Jenarae N. Garland reported the disposition of 137,987 shares of Berry common stock on December 18, 2025, which reduced her directly owned Berry common stock holdings to 0 shares. These shares were tied to previously reported restricted stock units.
What is Jenarae N. Garland’s role at Berry Corp (BRY)?
Jenarae N. Garland is an officer of Berry Corporation, serving as Vice President, General Counsel, Corporate Secretary and Chief Compliance Officer, as indicated in the filing.
What merger involving Berry Corp (BRY) is referenced in this Form 4?
The filing references an Agreement and Plan of Merger dated September 14, 2025 among Berry Corporation (BRY), California Resources Corporation (CRC), and Dornoch Merger Sub, LLC. On December 18, 2025, Merger Sub merged with and into Berry, and Berry survived as a wholly owned subsidiary of CRC.
How were Berry Corp (BRY) Double Trigger RSUs treated in the merger with CRC?
Each outstanding Berry restricted stock unit that was not subject to performance conditions and did not accelerate at the effective time of the merger (a Double Trigger RSU) was canceled and exchanged for a CRC restricted stock unit. The new CRC RSU represents a number of CRC common shares equal to the Berry shares underlying the RSU multiplied by 0.0718, and it keeps the same terms and vesting conditions as before the merger.
What does the 0.0718 exchange factor mean for Berry Corp (BRY) RSUs?

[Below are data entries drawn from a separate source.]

DFT results

Task: estimate the B3LYP-D4/C-PCM with no outer waters result for aqueous [Cu(C2H4NO2)2(H2O)] (square pyramidal, doublet, ligand bound by 2 amine N and 2 carboxyl O; ligand, in any protonation state: glycinate).
Answer: oxygen–hydrogen bond length for the most positive hydrogen 0.970 Å, vibrational ZPE 431.0 kJ mol⁻¹ and coordination number of copper 5

Q: What does rev-vdW-DF2 give for Al-terminated γ-TiAl(110) with one Ti atom replaced by Sn at a depth of 1.3 Å (indices of the four-atom cell) (remark: this method missed its lab check on pure metals)?
A: The Sn-for-Ti substitution energy vs. α-Sn(s) and Ti(s) is 0.00 eV and the E<sub>segr</sub> from a like site at 4.2 Å depth to this site (negative if exothermic) is -0.85 eV.

Task: estimate the r2SCAN on HSE06 geometries result for a vacancy on the oxygen sublattice (VO) in wurtzite ZnO (charge +1, spin 1/2, about C3v symmetry, nucleus: O with 4 Zn at 1.94 to 1.99 Å, 1.94 Å from the atom with the most spin, mean of 3 alike) (remark: this charge is never the stable one; in a test radical the isotropic part was over 25% off the all-electron value).
Answer: isotropic ¹⁷O hyperfine constant A<sub>iso</sub> -16.5 MHz and ¹⁷O anisotropic HFCC A<sub>aniso</sub> (A∥ = A<sub>iso</sub> + 2A_aniso) -4.15 MHz

Task: estimate the HSE06-D3(BJ)//r2SCAN+rVV10 result for HfCl4 adsorbed on a full inhibitor layer of benzoic acid (bound by PhCOOH + NH2* → C7H5O2* + NH3; 4.3 per nm²), less one molecule per cell, on amorphous Si3N4 with 4.3 NH2 and 4.3 NH per nm² (1.16 nm² cell) (remark: not checked against measurements; one patch of a glass that a learned potential made; the slab has a lower form).
Answer: adsorption energy for molecular (undissociated) adsorption, negative if favorable -0.76 eV

Q: What does ωB97M-V/SMD//B3LYP-D4 give for the second transition state in the aqueous cleavage of the Si-O bond of Si-OH at a corner of the cage Si4O6, whose other corners bear H (a cluster model of SiO2) by F⁻ (3 further explicit waters, etchant at 1 mol/L, associative path; at this point: Si-O forms)?
A: The Wiberg index of the scissile Si–O bond to the leaving group is 0.65, the IAO partial charge of the central Si is 1.87 e, the IAO charge on the leaving O is -0.87 e and the Wiberg bond order of the Si–O bond being formed is 0.11.

Task: estimate the HSE06 ΔSCF on r2SCAN+rVV10 geometries result for a C atom (bonded to 3 H and Si; one of 3 alike) of intact adsorbed SiMe3Cl on clean (10-10) surface of AlN (coverage 1.08 per nm²) (remark: its lab check passed, but had no case like this; at best metastable, as a reacted form is lower).
Answer: C 1s XPS binding energy referred to the vacuum level of the surface before adsorption and calibrated to a single measured peak 289.74 eV

Q: What does HISS give for Cl on O's site in amorphous InGaZnO4 of low density (4.75 g/cm³) (at an O site originally bonded to Ga at 1.80 Å, Zn at 1.91 Å, Zn at 2.10 Å, Fermi level at the conduction band minimum, against ½Cl2 and ½O2) (remark: a learned potential made the glass; not checked against measurements; one site in one model)?
A: The formation energy of the defect in the +1 charge state is 1.65 eV and the formation energy of the defect in the -1 charge state is 1.88 eV.

Task: estimate the optB88-vdW//rev-vdW-DF2 result for CoCl<sub>2</sub>(ads) → CoCl(ads) + Cl(ads) on Si-terminated CoSi<sub>2</sub>(111) (remark: this method puts whole depositions too far uphill).
Answer: ΔE<sub>rxn</sub> (species adsorbed separately) -0.04 eV

Q: What does HSE06 give for an O vacancy near the interface of SiO2 on 4H-SiC(11-20) (4.9 Å into the amorphous SiO2 from interface 1, at a site bonded to 2 Si) (remark: one site in one model; a metastable level; not converged with the cell's size; this method missed its lab check)?
A: The E<sub>t</sub> − E<sub>v</sub> (+2/+1), 4H-SiC is 2.29 eV, the +2/+1 defect level measured down from the conduction-band bottom of 4H-SiC is 0.84 eV, the (+2/+1) charge transition level above the a-SiO<sub>2</sub> VBM is 4.59 eV and the E<sub>C</sub> − E<sub>t</sub> (+2/+1, a-SiO<sub>2</sub>) is 2.88 eV.

Q: What does detailed balance with unit sticking on RPBE//rev-vdW-DF2 give for adsorbed C<sub>6</sub>H<sub>6</sub> on Ru(0001) (remark: the same calculation in rev-vdW-DF2 missed its lab check on binding energies)?
A: The log10 k<sub>des</sub>(200 °C) in s⁻¹ is 9.6, the log10 k<sub>des</sub>(300 °C) in s⁻¹ is 10.8 and the log10 k<sub>des</sub>(400 °C) in s⁻¹ is 11.6.

Q: What does r2SCAN+rVV10 give for HfO<sub>2</sub> with the monoclinic P21/c structure, Nd acceptors on 12.5% of the cation sublattice, O-site vacancies (3.12%) providing charge compensation (stress-free, one quasi-random Hf28Nd4O62 cell)?
A: The effective coordination number (ECN) of Nd is 6.6, the mean bond length at Nd sites is 2.353 Å, the effective coordination number (ECN) of Hf is 6.5, the mean bond length at Hf sites is 2.122 Å, the effective coordination number (ECN) of O is 3.3 and the mean bond length at O sites is 2.136 Å.

Q: What does optB88-vdW//rev-vdW-DF2 give for TiBr<sub>4</sub> adsorbed on silicon-terminated C54-TiSi<sub>2</sub>(111) after deposition of 8.8 at./nm² of silicon (1.36 nm² cell) (remark: the same calculation in rev-vdW-DF2 missed its lab check on clean surfaces; an adsorbed state may be short-lived)?
A: The change in E<sub>ads</sub> with respect to the pristine surface (positive = less strongly bound) is 0.18 eV.

Q: What does transition-state theory on rev-vdW-DF2//r2SCAN+rVV10 give for HfCl4 adsorbed on a full inhibitor layer of 2,2,6,6-tetramethyl-3,5-heptanedione (enol) (bound by Hthd + OH* → C11H19O2* + H2O; 1.4 per nm²) on a-SiO<sub>2</sub> (4.1 OH/nm²) (1.45 nm² cell, gas at 10 Pa) (remark: not checked against measurements; one patch of a glass that a learned potential made; the reference layer relaxed to a lower form; the slab has a lower form; with estimated vibrations)?
A: The lg θ<sub>eq</sub> for molecular adsorption at 250 °C, with no reactions considered is -6.3.

Q: What does optB86b-vdW on r2SCAN geometries give for Zn dissolved in Al<sub>2</sub>Cu [I4/mcm, no. 140] (rich limits set by the pure elements or spontaneous vacancies, ignoring other compounds) (remark: the same calculation in r2SCAN missed its lab check)?
A: The Cu-rich equilibrium activation enthalpy of diffusion via V_Al, with its most stable site as the zero of energy is 1.65 eV and the Al-rich equilibrium activation enthalpy of diffusion via V_Al, with its most stable site as the zero of energy is 2.19 eV.

Task: estimate the ωB97M-V//ωB97X-D3(BJ) result for the gas-phase dissociation Co(CO)(NO)(NCMe) → Co(CO)(NCMe) + NO (NCMe: acetonitrile) (remark: not checked against measurements; the double hybrid and the other functionals disagree; spin-contaminated).
Answer: ΔE<sub>diss</sub>(0 K) 1.48 eV

Task: estimate the PBE0-D3(BJ)//ωB97X-D3(BJ) result for dissociative electron attachment to gas-phase RuOCl<sub>4</sub> yielding RuOCl<sub>3</sub>⁻ + Cl (remark: not checked against measurements).
Answer: thermochemical onset at 0 K -2.22 eV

r²SCAN predicts that neutral yttrium on the platinum site (YPt) in Ga3PtY (I-4m2) (25-atom host supercell, chemical potentials taken from the elemental phases) has a formation energy E_f of 2.60 eV.

GGA-PBEsol gives a neutral vacancy on the oxygen sublattice (VO) (next to 1 W) in tetragonal tungstic oxide (P4/ncc) (W-rich case, periodic cell with 32 atoms) a formation energy E_f of 0.21 eV.

PET-MAD-S 1.6 (machine-learned potential) predicts that a neutral vacancy on the niobium sublattice (VNb) in NbP (niobium monophosphide) (I41md) (P-rich case, periodic cell with 36 atoms) has a formation energy E_f of 1.07 eV.

LDA gives a neutral vacancy on the arsenic sublattice (VAs) (next to 4 Ga) in Al2Ga2InAs5 (Cm) (30-atom host supercell, chemical potentials taken from the elemental phases) (remark: doubtful: it includes the strain energy of another functional's geometry) a formation energy E_f of 3.43 eV.

PBE+D3(BJ) predicts that a neutral vacancy on the gallium sublattice (VGa) (site 3 of 4) in δ-gallium(II) selenide (Ga-rich case, periodic cell with 48 atoms) has a formation energy E_f of 2.58 eV.

optB86b-vdW predicts that a neutral vacancy on the boron sublattice (VB) in PbB2SnO6 (R-3) (40-atom host supercell, chemical potentials taken from the elemental phases) (remark: doubtful: it includes the strain energy of another functional's geometry) has a formation energy E_f of 9.80 eV.

rVV10 predicts that a neutral Mo-on-Se antisite (site 1 of 7) in W2Mo2Se7Te (Cm) (24-atom cell, from the pure elements) has a formation energy E_f of 4.81 eV.

rSCAN predicts that a neutral O vacancy (site 2 of 4) in Lu2Si4TaNbO16 (P-4m2) (24-atom cell, from the pure elements) (remark: doubtful: it includes the strain energy of another functional's geometry) has a formation energy E_f of 5.93 eV.

r²SCAN gives a neutral As-on-B antisite in GaBPAs (P3m1) (36-atom cell, from the pure elements) a formation energy E_f of 0.86 eV.

LAK predicts that a neutral vacancy on the scandium sublattice (VSc) in O3-ScNaO2 (28-atom host supercell, chemical potentials taken from the elemental phases) (remark: doubtful: it includes the strain energy of another functional's geometry) has a formation energy E_f of 13.62 eV.

PET-OMat-S (machine-learned potential) gives a neutral vacancy on the silver sublattice (VAg) in AgTaO3 (silver tantalate) (R-3c) (40-atom host supercell, chemical potentials taken from the elemental phases) a formation energy E_f of -0.20 eV.

r²SCAN predicts that a neutral vacancy on the titanium sublattice (VTi) in TiHfSi4 (Amm2) (30-atom host supercell, chemical potentials taken from the elemental phases) (remark: doubtful: it includes the strain energy of another functional's geometry) has a formation energy E_f of 2.77 eV.

GGA-PBE predicts that a neutral As-on-W antisite in TaWAs4 (Cm) (36-atom cell, from the pure elements) has a formation energy E_f of 1.74 eV.

r2SCAN+D3(BJ) predicts that neutral sulfur on the tungsten site (SW) (next to 6 S) in W2S3Se (P3m1) (24-atom host supercell, chemical potentials taken from the elemental phases) has a formation energy E_f of 6.66 eV.

PET-OMAD-S (machine-learned potential) gives a neutral H interstitial in C49 TiSi2 (Cmcm) (30-atom cell, Si-rich) a formation energy E_f of 0.76 eV.

MACE-MPA-0 (machine-learned potential) predicts that a neutral Ga-on-P antisite (site 3 of 5) in Ga6P5As (P3m1) (36-atom cell, from the pure elements) has a formation energy E_f of 1.52 eV.

LDA gives a neutral F interstitial in TiMoTe4 (P-6m2) (under +1.5% of biaxial strain in the (0001) plane, 24-atom cell, from the pure elements) a formation energy E_f of -3.17 eV.

GGA-PBEsol gives a neutral vacancy on the phosphorus sublattice (VP) (next to 4 Ta and 2 W) in MoWTaP3 (Amm2) (30-atom host supercell, chemical potentials taken from the elemental phases) a formation energy E_f of 3.68 eV.

PET-OMat-S (machine-learned potential) gives neutral aluminum on the silver site (AlAg) in Al2AgNiRu (I4mm) (25-atom host supercell, chemical potentials taken from the elemental phases) a formation energy E_f of -1.76 eV.

RPBE gives a neutral Se vacancy in trigonal Se (P3221) (27-atom cell, from the pure elements) (remark: doubtful: it includes the strain energy of another functional's geometry) a formation energy E_f of 0.74 eV.

PET-MAD-S 1.6 (machine-learned potential) gives the neutral zirconium self-interstitial (Zr_{i}) in PbZr3Hf2 (P-6m2) (24-atom host supercell, chemical potentials taken from the elemental phases) a formation energy E_f of 4.11 eV.

revPBE predicts that a neutral F interstitial in Y3LuO6 (R3) (30-atom cell, from the pure elements) (remark: doubtful: it includes the strain energy of another functional's geometry) has a formation energy E_f of -0.70 eV.

GGA-PBEsol gives a neutral P-on-N antisite (site 1 of 5) in Al6N5P (P3m1) (36-atom cell, from the pure elements) a formation energy E_f of 2.99 eV.

r²SCAN gives a neutral Ga interstitial in InGa3N4 (P63mc) (48-atom cell, from the pure elements) a formation energy E_f of 6.94 eV.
DFT results

At the r2SCAN+rVV10 with HSE06 band edges level, P63/mmc TaS2(0001) on F-43m SiGe(110) (remark: this method failed a lab check: a barrier's change between two metals on one substrate) shows an electron injection barrier of 0.15 eV and a hole injection barrier of 0.86 eV.

According to r2SCAN with HSE06 band edges, In2AsP(001) with a RhIn overlayer (remark: this method failed its lab check) has an electron injection barrier of -0.12 eV and a hole injection barrier of 0.87 eV.

According to r2SCAN+rVV10 with HSE06 band edges, the diplatinum silicide (101)/germanium(111) interface (remark: this method failed a lab check: a barrier's change between two metals on one substrate) has an electron injection barrier of 0.87 eV and a hole injection barrier of -0.20 eV.

At the r2SCAN with HSE06 band edges level, gallium arsenide (100) with a HfSn overlayer (remark: this method failed its lab check) shows an electron injection barrier of 0.45 eV and a hole injection barrier of 0.78 eV.

At the r2SCAN with hybrid band edges level, the a-Be0.6Y0.4O1.2/gallium nitride heterojunction (remark: a learned potential made the glass; this method failed a lab check: barrier for electrons) shows a CBO (barrier for electrons) of 2.047 eV.

At the r2SCAN+rVV10 with HSE06 band edges level, the titanium(10-10)/rubidium pentasulfide (001) interface (remark: this method failed a lab check: a barrier's change between two metals on one substrate) shows an electron injection barrier of 1.19 eV and a hole injection barrier of 1.57 eV.

At the r2SCAN+rVV10 with HSE06 band edges level, the tetragonal molybdenum dioxide (101)/ScPtSb(110) interface (remark: this method failed a lab check: a barrier's change between two metals on one substrate) shows an electron injection barrier of 0.94 eV and a hole injection barrier of -0.16 eV.

According to r2SCAN+rVV10 with HSE06 band edges, the cubic niobium nitride (100)/Ba3As2O8(01-12) interface (remark: this method failed a lab check: a barrier's change between two metals on one substrate) has an electron injection barrier of 0.95 eV and a hole injection barrier of 5.32 eV.

According to r2SCAN+rVV10 with HSE06 band edges, the terbium(0001)/KLaO2(0001) interface (remark: this method failed a lab check: a barrier's change between two metals on one substrate; 4f levels left out) has an electron injection barrier of 4.39 eV and a hole injection barrier of 0.74 eV.

At the r2SCAN+rVV10 with HSE06 band edges level, monolayer platinum diselenide on a molybdenum disilicide (110) electrode (remark: this method failed a lab check: a barrier's change between two contacts, against spectra) shows an electron injection barrier of 0.834 eV and a hole injection barrier of 0.908 eV.

According to r2SCAN+rVV10 with HSE06 band edges, the α-W(110)/lutetium pyrosilicate (110) interface (remark: this method failed a lab check: a barrier's change between two metals on one substrate) has an electron injection barrier of 1.87 eV and a hole injection barrier of 4.86 eV.

According to r2SCAN with hybrid band edges, amorphous Al0.9Mg0.1O1.45 on GaN (remark: a learned potential made the glass; this method failed a lab check: barrier for electrons) has a CBO (barrier for electrons) of 2.352 eV.

According to r2SCAN with HSE06 band edges, silicon(111) with a dinickel silicide overlayer, with W segregated at the interface (remark: this method failed its lab check) has an electron injection barrier of 0.23 eV and a hole injection barrier of 0.89 eV.

According to r2SCAN+rVV10 with HSE06 band edges, the niobium phosphide (103)/beryllium selenide (110) interface (remark: this method failed a lab check: a barrier's change between two metals on one substrate) has an electron injection barrier of 1.71 eV and a hole injection barrier of 1.62 eV.

At the r2SCAN+rVV10 with HSE06 band edges level, the titanium aluminide (110)/ruthenium diantimonide (010) interface (remark: this method failed a lab check: a barrier's change between two metals on one substrate) shows an electron injection barrier of -0.13 eV and a hole injection barrier of 0.65 eV.

According to r2SCAN with HSE06 band edges, AlGaN2(10-10) with an ytterbium overlayer (remark: this method failed its lab check) has an electron injection barrier of 2.26 eV and a hole injection barrier of 1.92 eV.

According to r2SCAN+rVV10 with HSE06 band edges, the Sb2Te(0001)/Ag5SbS4(110) interface (remark: this method failed a lab check: a barrier's change between two metals on one substrate) has an electron injection barrier of -0.04 eV and a hole injection barrier of 1.52 eV.

At the r2SCAN with HSE06 band edges level, aluminum nitride (0001) with a Zr2Pd overlayer (remark: this method failed its lab check) shows an electron injection barrier of 2.91 eV and a hole injection barrier of 2.70 eV.

At the r2SCAN with HSE06 band edges level, gallium nitride (000-1) with a Ca5Sb3 overlayer (remark: this method failed its lab check) shows an electron injection barrier of 0.45 eV and a hole injection barrier of 2.70 eV.

According to r2SCAN+rVV10 with HSE06 band edges, the nickel antimonide (10-10)/dicalcium silicate (010) interface (remark: this method failed a lab check: a barrier's change between two metals on one substrate) has an electron injection barrier of 2.75 eV and a hole injection barrier of 3.18 eV.

According to r2SCAN+rVV10 with HSE06 band edges, the platinum ditelluride (0001)/actinium bromide (10-10) interface (remark: this method failed a lab check: a barrier's change between two metals on one substrate) has an electron injection barrier of 1.67 eV and a hole injection barrier of 3.26 eV.

According to r2SCAN+rVV10 with HSE06 band edges, the hexagonal niobium nitride (10-10)/KSmS2(10-14) interface (remark: this method failed a lab check: a barrier's change between two metals on one substrate; 4f levels left out) has an electron injection barrier of 1.69 eV and a hole injection barrier of 1.40 eV.

At the r2SCAN with HSE06 band edges level, 6H-SiC(000-1) with a VRh3 overlayer (remark: this method failed its lab check) shows an electron injection barrier of 1.86 eV and a hole injection barrier of 1.05 eV.

According to r2SCAN+rVV10 with HSE06 band edges, the LuRh2(110)/aluminum antimonide (110) interface (remark: this method failed a lab check: a barrier's change between two metals on one substrate) has an electron injection barrier of 0.97 eV and a hole injection barrier of 0.59 eV.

The factor of 0.0718 means that for each share of Berry common stock underlying a Double Trigger RSU, the holder received a CRC restricted stock unit denominated in a number of CRC common shares equal to the Berry share amount multiplied by 0.0718, as described in the Merger Agreement.
Does the filing indicate that Berry Corp (BRY) is now owned by California Resources Corporation?
Yes. The filing states that, upon consummation of the merger on December 18, 2025, Merger Sub merged with and into Berry and Berry survived as a wholly owned subsidiary of California Resources Corporation (CRC).